### THE PROBLEM:
Answer these questions from the text about the reader series The History of English, and mark your answers in the same way.
(a) Which two-volume work serves as the textual basis for the series?
(b) How is the six-volume Cambridge History of English organized?
(c) What does the final chapter of Volume 2 discuss?

### SOURCE PASSAGE:
━━━━━━━━━━━━━━━━━━━━

2Description of the Series

The two-volume English Historical Linguistics: An International Handbook (Bergs and Brinton 2012) serves as the textual basis for the current five-volume reader series The History of English. The aim of this series is to make selected papers from this important handbook accessible and affordable for a wider audience, and in particular for younger scholars and students, and to allow their use in the classroom. Each chapter is written by a recognized specialist in the topic and includes an extensive bibliography suitable for a range of levels and interests.
While conventional histories of English (e.g., Brinton and Arnovick 2016) are almost universally organized chronologically, the six-volume Cambridge History of English (Hogg 1992–2001) is organized by linguistic level, as is the shortened version (Hogg and Denison 2006) and to a lesser extent The Handbook of the History of English (van Kemanade and Los 2006). Volumes 1 to 4 of this series likewise follow this pattern:
Volume 1: The History of English: Historical Outlines from Sound to Text provides a comprehensive overview of the history of English and explores key questions and debates. The volume begins with a re-evaluation of the concept of periodization in the history of English. This is followed by overviews of changes in the traditional areas of phonology, morphology, syntax, and semantics as well as chapters covering areas less often treated in histories of English, including prosody, idioms and fixed expressions, pragmatics and discourse, onomastics, orthography, style/register/text types, and standardization.
Volume 2: The History of English: Old English provides an in-depth account of Old English. Individual chapters review the state of the art in phonological, morphological, syntactic, and semantic studies of Old English. Key areas of debate, including dialectology, language contact, standardization, and literary language, are also explored. The volume sets the scene with a chapter on pre-Old English and ends with a chapter discussing textual resources available for the study of earlier English.

━━━━━━━━━━━━━━━━━━━━

### STUDY MATERIAL:
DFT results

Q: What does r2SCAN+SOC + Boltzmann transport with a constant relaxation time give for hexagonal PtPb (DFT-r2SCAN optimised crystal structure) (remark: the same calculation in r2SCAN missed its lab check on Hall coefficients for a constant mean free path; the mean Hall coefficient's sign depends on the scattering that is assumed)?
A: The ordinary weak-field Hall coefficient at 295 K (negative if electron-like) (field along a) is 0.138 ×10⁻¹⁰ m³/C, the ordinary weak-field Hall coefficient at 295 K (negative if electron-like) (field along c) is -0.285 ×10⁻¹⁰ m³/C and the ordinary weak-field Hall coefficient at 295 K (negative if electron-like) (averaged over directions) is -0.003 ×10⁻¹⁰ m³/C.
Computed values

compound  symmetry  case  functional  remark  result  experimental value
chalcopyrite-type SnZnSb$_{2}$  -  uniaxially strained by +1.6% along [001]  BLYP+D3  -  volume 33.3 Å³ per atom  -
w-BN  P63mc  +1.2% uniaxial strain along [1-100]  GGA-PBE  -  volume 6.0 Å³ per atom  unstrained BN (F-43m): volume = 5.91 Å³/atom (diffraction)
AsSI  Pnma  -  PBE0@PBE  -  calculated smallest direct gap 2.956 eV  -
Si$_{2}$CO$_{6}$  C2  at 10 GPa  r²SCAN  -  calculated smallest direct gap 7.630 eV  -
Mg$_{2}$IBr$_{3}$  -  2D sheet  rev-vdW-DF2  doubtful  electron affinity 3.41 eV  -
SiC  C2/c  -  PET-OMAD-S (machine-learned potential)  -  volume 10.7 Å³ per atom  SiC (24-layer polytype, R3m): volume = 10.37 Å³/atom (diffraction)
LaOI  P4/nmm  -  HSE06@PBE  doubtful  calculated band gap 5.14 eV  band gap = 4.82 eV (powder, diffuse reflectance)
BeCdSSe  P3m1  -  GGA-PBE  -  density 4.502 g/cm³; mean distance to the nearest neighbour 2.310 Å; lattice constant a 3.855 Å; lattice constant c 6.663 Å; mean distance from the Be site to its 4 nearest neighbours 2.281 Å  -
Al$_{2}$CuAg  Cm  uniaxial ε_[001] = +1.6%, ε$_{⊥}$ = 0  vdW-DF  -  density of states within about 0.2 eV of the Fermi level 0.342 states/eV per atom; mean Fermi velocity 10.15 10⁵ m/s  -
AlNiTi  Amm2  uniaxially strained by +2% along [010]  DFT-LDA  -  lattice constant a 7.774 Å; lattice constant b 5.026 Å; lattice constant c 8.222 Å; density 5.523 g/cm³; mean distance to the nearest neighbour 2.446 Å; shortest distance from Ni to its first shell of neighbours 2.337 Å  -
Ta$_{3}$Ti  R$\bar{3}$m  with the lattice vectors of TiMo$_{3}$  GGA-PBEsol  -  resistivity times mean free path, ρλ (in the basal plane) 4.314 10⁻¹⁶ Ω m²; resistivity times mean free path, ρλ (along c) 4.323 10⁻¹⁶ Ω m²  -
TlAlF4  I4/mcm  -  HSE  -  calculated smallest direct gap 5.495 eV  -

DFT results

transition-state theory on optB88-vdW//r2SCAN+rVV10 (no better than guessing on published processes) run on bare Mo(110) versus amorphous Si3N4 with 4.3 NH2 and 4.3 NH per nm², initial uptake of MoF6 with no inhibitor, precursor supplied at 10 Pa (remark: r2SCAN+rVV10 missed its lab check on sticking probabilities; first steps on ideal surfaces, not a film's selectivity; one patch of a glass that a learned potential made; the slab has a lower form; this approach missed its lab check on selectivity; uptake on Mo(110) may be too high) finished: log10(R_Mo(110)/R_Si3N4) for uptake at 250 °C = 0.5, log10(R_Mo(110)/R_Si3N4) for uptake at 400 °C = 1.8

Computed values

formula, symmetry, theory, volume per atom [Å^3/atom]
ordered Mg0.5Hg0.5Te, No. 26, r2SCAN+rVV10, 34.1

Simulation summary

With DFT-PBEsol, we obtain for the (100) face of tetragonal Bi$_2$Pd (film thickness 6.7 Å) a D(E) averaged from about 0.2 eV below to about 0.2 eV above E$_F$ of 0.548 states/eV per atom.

━━━━━━━━━━━━━━━━━━━━

### OUTPUT FOR THIS EXERCISE:
(a) English Historical Linguistics: An International Handbook (Bergs and Brinton 2012)
(b) By linguistic level
(c) Textual resources available for the study of earlier English